Work instruction: Going by the pull request thread on a monkeypatch for Phi3, explain in one or two sentences why a LigerPhi3SwiGLUMLP implementation is provided as well.

Monkeypatch for Phi3 #76

tyler-romero · 2024-08-24T22:10:57Z

Summary

Add a new monkeypatch function to support patching Huggingface's Phi3 implementation with Liger Kernels.

Phi3 has its own MLP implementation (Phi3MLP) so a LigerPhi3SwiGLUMLP implementation that leverages LigerSiLUMulFunction is provided as well.

Testing Done

run make test to ensure correctness
run make checkstyle to ensure code style
run make test-convergence to ensure convergence

Convergence test added (and passing on my 4090) for a minimodel based on Phi3 patched with liger kernels.
All tests passing.

Questions for Discussion

Apparently Phi3 was only added in transformers v4.41, but the lowest supported version of transformers in Liger-Kernel is 4.40.1. Additionally, only more recently has sdpa been supported in HF Phi3. Thoughts? Should I leave the transformers dependency version as-is?

ByronHsu

cc @shivam15s

tyler-romero · 2024-08-24T22:35:57Z

README.md

@@ -153,6 +153,8 @@ loss.backward()
 | Mixtral     | `liger_kernel.transformers.apply_liger_kernel_to_mixtral`  | RoPE, RMSNorm, SwiGLU, CrossEntropyLoss        |
 | Gemma2      | `liger_kernel.transformers.apply_liger_kernel_to_gemma`    | RoPE, RMSNorm, GeGLU, CrossEntropyLoss         |
 | Qwen2       | `liger_kernel.transformers.apply_liger_kernel_to_qwen2`    | RoPE, RMSNorm, SwiGLU, CrossEntropyLoss, FusedLinearCrossEntropy        |
+| Phi3        | `liger_kernel.transformers.apply_liger_kernel_to_phi3`    | RoPE, RMSNorm, SwiGLU, CrossEntropyLoss         |


Sorry for the whitespace modifications here, this is the only change in this file

thanks a lot for helping on the housekeeping! <3

do you want to implement for FusedLinearCrossEntropy in the next PR and also create a issue to track? Essentially add a method patch

Liger-Kernel/src/liger_kernel/transformers/model/llama.py

Line 25 in 8aab06a

def lce_forward(

Yeah happy to do that as well

setup.py

tyler-romero · 2024-08-24T22:37:09Z

src/liger_kernel/transformers/swiglu.py

@@ -38,3 +38,27 @@ def __init__(self, config):
    def forward(self, x):

        return self.w2(LigerSiLUMulFunction.apply(self.w1(x), self.w3(x)))
+
+
+class LigerPhi3SwiGLUMLP(nn.Module):


So Llama has its own MLP implementation here, but its named very generally. I went for a model-specific name here, but open to suggestions.

yeah. this is necessary

yundai424

Thanks for this hyper speed PR woo hoo

test/transformers/test_swiglu.py

Makefile

ByronHsu · 2024-08-26T16:46:13Z

Apparently Phi3 was only added in transformers v4.41, but the lowest supported version of transformers in Liger-Kernel is 4.40.1. Additionally, only more recently has huggingface/transformers#32457. Thoughts? Should I leave the transformers dependency version as-is?

Source data:

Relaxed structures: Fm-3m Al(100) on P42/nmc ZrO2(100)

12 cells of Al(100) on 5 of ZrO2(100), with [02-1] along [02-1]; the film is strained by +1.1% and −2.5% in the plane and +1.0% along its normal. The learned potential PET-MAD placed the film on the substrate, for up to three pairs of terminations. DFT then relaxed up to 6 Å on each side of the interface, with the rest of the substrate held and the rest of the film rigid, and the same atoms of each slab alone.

---

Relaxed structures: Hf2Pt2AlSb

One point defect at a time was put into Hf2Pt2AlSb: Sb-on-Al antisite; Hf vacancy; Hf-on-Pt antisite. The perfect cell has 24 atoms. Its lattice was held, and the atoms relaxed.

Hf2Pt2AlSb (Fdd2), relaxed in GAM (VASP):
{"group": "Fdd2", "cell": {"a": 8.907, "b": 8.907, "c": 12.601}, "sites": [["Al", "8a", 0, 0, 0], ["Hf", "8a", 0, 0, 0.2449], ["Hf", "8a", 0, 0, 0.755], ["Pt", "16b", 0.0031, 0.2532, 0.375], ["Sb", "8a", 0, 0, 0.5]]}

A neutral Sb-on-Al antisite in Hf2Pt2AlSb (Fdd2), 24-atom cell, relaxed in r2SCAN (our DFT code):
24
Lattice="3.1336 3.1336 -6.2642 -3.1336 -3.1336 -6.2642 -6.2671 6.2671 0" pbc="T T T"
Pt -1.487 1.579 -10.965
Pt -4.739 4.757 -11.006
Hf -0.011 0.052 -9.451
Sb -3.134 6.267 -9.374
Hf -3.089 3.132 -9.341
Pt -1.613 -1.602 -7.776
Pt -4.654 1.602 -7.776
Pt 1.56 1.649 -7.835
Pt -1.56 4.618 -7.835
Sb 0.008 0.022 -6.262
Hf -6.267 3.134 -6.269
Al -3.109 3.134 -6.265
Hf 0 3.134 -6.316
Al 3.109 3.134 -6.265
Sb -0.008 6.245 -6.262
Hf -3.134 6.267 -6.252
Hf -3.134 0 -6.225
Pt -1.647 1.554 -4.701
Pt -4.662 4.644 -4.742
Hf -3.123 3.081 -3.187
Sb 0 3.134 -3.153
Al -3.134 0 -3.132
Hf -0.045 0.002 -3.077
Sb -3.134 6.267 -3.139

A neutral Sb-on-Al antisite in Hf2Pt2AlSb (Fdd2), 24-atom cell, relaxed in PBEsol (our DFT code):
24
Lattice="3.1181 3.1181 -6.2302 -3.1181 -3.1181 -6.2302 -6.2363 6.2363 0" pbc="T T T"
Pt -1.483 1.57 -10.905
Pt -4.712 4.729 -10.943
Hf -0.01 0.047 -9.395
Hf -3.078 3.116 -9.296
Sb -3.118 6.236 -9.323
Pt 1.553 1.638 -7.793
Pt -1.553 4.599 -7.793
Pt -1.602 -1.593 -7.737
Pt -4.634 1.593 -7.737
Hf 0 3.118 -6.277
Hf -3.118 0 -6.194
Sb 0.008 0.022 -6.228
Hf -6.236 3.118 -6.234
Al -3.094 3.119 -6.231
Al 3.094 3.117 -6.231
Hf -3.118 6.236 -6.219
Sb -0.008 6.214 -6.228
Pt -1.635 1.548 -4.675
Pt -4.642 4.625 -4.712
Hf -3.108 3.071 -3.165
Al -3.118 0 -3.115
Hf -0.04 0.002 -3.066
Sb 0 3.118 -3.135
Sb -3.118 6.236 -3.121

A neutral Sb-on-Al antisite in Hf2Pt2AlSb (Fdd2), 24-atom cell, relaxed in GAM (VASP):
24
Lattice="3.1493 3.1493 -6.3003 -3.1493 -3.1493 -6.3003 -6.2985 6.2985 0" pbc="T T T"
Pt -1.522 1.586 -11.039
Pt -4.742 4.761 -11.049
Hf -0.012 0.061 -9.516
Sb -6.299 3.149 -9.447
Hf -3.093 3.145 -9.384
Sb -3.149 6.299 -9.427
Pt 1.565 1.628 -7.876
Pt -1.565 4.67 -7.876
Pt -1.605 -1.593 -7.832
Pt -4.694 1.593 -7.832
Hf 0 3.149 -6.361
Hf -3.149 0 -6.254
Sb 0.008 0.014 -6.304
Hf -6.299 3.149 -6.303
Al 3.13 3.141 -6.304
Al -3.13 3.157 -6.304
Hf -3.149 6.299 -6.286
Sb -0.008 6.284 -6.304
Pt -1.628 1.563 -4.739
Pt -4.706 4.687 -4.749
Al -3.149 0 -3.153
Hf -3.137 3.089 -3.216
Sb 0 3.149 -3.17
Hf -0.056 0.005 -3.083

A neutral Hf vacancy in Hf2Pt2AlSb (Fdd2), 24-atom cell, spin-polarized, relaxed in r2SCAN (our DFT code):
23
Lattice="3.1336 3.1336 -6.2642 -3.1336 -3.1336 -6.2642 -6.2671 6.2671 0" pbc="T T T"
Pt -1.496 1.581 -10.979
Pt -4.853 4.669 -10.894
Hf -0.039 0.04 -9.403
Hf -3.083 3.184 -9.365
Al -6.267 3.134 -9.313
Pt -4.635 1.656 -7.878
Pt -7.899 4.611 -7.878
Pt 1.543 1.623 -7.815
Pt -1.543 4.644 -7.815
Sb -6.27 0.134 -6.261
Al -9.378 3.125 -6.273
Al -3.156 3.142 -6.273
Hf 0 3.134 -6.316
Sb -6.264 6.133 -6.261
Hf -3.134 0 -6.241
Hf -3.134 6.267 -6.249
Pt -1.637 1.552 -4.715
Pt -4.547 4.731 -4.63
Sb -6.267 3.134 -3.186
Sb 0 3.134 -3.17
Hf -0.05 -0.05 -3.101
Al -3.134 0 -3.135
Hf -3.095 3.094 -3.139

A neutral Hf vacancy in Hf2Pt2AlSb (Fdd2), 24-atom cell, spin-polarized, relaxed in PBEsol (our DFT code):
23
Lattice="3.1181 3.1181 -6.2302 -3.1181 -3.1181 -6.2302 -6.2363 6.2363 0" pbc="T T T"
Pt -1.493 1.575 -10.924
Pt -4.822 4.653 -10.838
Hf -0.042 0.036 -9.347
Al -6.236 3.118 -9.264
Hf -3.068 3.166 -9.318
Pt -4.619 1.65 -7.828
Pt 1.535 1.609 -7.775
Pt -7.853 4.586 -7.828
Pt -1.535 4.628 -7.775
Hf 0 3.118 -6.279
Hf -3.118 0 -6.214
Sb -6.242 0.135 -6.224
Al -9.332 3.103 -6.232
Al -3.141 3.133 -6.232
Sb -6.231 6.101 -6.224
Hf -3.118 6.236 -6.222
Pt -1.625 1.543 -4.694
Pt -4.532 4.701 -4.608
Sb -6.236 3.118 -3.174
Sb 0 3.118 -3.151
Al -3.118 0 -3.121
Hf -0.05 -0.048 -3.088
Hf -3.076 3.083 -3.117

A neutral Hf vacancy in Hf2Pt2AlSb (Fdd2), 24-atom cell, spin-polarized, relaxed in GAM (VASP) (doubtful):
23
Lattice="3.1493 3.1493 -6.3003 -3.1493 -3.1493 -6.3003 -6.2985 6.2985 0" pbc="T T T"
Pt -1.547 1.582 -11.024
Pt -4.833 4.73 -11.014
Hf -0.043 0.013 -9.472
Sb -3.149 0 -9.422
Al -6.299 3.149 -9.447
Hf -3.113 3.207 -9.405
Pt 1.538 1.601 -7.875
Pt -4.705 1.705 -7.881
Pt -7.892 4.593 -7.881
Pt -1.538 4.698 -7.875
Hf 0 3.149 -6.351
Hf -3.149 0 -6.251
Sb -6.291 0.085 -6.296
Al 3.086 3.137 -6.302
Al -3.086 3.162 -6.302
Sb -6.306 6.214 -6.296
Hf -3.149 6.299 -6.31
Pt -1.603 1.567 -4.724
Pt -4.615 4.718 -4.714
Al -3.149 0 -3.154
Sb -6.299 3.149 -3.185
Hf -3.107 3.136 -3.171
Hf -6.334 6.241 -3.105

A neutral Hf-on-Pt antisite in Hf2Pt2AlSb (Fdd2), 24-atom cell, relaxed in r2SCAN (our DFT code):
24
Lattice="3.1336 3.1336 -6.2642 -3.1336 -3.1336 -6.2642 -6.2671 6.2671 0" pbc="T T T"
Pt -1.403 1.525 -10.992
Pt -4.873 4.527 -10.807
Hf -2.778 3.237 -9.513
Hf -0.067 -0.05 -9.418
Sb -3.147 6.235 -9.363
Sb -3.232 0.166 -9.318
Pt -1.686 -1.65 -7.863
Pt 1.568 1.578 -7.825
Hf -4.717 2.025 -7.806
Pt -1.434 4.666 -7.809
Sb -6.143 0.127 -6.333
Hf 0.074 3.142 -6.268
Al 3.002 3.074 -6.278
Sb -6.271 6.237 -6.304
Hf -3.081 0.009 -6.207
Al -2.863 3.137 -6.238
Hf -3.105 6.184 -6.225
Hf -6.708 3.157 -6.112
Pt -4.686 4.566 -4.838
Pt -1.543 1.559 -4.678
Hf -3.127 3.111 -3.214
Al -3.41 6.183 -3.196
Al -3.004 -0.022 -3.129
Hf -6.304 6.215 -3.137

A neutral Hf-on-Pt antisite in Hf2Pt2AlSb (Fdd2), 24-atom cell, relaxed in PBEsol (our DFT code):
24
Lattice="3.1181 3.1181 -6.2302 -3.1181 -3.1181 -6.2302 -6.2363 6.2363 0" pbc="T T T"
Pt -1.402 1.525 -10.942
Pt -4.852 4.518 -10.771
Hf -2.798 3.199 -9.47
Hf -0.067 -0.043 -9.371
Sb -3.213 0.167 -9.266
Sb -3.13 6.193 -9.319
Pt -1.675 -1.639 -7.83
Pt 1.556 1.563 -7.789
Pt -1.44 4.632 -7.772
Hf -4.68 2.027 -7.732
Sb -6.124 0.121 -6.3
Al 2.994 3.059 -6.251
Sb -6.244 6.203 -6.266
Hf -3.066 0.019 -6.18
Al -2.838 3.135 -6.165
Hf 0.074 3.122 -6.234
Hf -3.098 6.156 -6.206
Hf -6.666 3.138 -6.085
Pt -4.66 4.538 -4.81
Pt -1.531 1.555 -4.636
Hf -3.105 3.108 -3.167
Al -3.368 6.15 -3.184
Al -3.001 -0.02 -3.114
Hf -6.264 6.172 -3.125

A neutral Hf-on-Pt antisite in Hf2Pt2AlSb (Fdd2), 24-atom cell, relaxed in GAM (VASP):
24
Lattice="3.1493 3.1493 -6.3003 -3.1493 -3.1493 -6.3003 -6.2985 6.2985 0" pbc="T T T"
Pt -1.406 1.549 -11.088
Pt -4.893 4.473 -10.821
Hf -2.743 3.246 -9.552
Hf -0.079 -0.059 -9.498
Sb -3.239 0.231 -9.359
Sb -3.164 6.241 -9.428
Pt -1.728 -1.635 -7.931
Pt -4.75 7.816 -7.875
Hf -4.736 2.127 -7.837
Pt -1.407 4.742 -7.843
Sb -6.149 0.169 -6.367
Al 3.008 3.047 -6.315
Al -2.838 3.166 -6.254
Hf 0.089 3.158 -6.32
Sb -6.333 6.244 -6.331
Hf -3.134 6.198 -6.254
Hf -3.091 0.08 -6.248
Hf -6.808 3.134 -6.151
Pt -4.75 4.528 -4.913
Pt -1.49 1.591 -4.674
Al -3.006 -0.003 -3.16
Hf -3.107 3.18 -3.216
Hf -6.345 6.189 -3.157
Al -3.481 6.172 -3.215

Answer section: Phi3 has its own MLP implementation, called Phi3MLP. For that reason the pull request also provides LigerPhi3SwiGLUMLP, which leverages LigerSiLUMulFunction.